Net Zero needs Nature. Nature needs Net Zero. Both Need Adaptation. It’s as simple as that. The only kind of Net Zero Strategy that will be successful is one that integrates all three goals. Achieving Net Zero requires making the most of the natural carbon sequestration that can be harnessed from peatlands, woodlands, saltmarsh and other natural carbon stores. At the same time, these stores are at high risk of degradation and carbon loss from the more extreme climatic conditions that are already inevitable over the next 30 years; this is where adaptation comes in.

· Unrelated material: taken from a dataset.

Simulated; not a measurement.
{"formula": "La3Al3Ge2", "space_group": "Cmcm", "property": "Bader charges", "method": {"name": "r²SCAN, with Bader's analysis of the density", "program": "our DFT code", "known_error": "In our tests on over 100 crystals, our DFT code's and VASP's mean charges of an element differed by 0.01 e in the median, and by about 0.3 e at most, in perchlorates, where our DFT code's match a calculation with all the electrons."}, "notes": ["Sites are numbered by element in the order of the structure's list, and are given only where an element's atoms differ by 0.05 e or more.", "A Bader charge is not an oxidation state: in a salt it's usually smaller, and in an alloy it also counts how the atoms share the space.", "Our own script averages the atoms' charges, and gives any maximum of the density on a bond between two like atoms of a non-metal or metalloid to those atoms.", "Electrons between the atoms, as in an electride, count as an atom's unless the density has a maximum there."], "caution": "Some of these results are doubtful; see the notes after them.", "structure": {"cell": {"a": 4.206, "b": 11.803, "c": 16.437}, "sites": [["La", "4c", 0, 0.0551, 0.25], ["La", "8f", 0, 0.3492, 0.0898], ["Al", "4c", 0, 0.7828, 0.25], ["Al", "8f", 0, 0.0648, 0.0595], ["Ge", "8f", 0, 0.3556, 0.6203]], "relaxed_in": "r²SCAN", "starting_structure": "a calculated one from the Alexandria database"}, "values": {"mean_charges_e": {"La": 1.31, "Al": null, "Ge": -2.17}, "charges_of_unlike_sites_e": {"La1": 1.25, "La2": 1.35}, "mean_basin_volumes_Å3": {"La": 25.3, "Al": 20.0, "Ge": 32.3}, "electrons_outside_the_atoms_per_formula_unit": null}, "ground_state": {"method": "r²SCAN", "program": "our DFT code", "energy_above_hull_meV_per_atom": 68, "magnetic_order": "none"}, "notes_on_the_results": {"notes": ["The density has maxima away from the nuclei, whose 0.59 electrons per formula unit belong to no atom.", "Some are so faint that a small change of the density could remove them. Al has +0.33 e with them and about +0.13 without, so its charge is not settled."]}, "run_times": {"this_property": ["Our DFT code, r²SCAN single point with Bader charges (16 atoms, 216 k-points): 31 s on 16 vCPUs (Intel Xeon)."]}}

If global Net Zero fails however, adaptation alone cannot prevent an increase in damages, and the degradation of habitats and loss of carbon from extreme events like wildfire in a 2°C+ world will shift from dangerous to catastrophic even with the very high levels of adaptation that will still be required to at least reduce the impact. In this world, which we are currently heading to globally, there will be vastly increased carbon emissions from land-based sources and even more climate change. We are running out of time to turn this picture around.
Here are my top five nature-based policies that would help to make the Net Zero Strategy a success, bringing it together with Nature and Adaptation and painting a new, much brighter picture.
The UK’s peatlands are our largest natural carbon store by far; they store an estimated 11,000 MtCO2e, an order of magnitude more than that stored in trees. That carbon needs to stay locked up, and much more added on top. But that is not happening; the majority of UK peat is degraded due to intensive arable agriculture on lowland peat soils, and drainage on upland peat as well as burning for grouse shooting. Overall, our peatlands are emitting carbon.
Dry, drained peatlands – much of which are on designated sites but still degraded - are also highly vulnerable to losing more carbon from wildfires. Climate change will add yet another threat from hotter drier conditions, leading to loss of further degraded peat; up to two-thirds by 2050. Peat accumulates at roughly 1 mm per year, so once it is gone, it is effectively irreplaceable. Policy pledges to restore peat have been frequent over the years, but far too small. The latest Peat Action Plan for England aims to only protect around 8% of upland peat. The Government needs to think much bigger.
We need to see: a target of 100% upland peat restoration before 2050; a complete ban on rotational burning now; cessation of arable/horticultural farming on deep peat and replacing this with vertical farming and paludiculture (wet farming); a wholesale ban on the use of peat in all horticulture and compost products, including imports.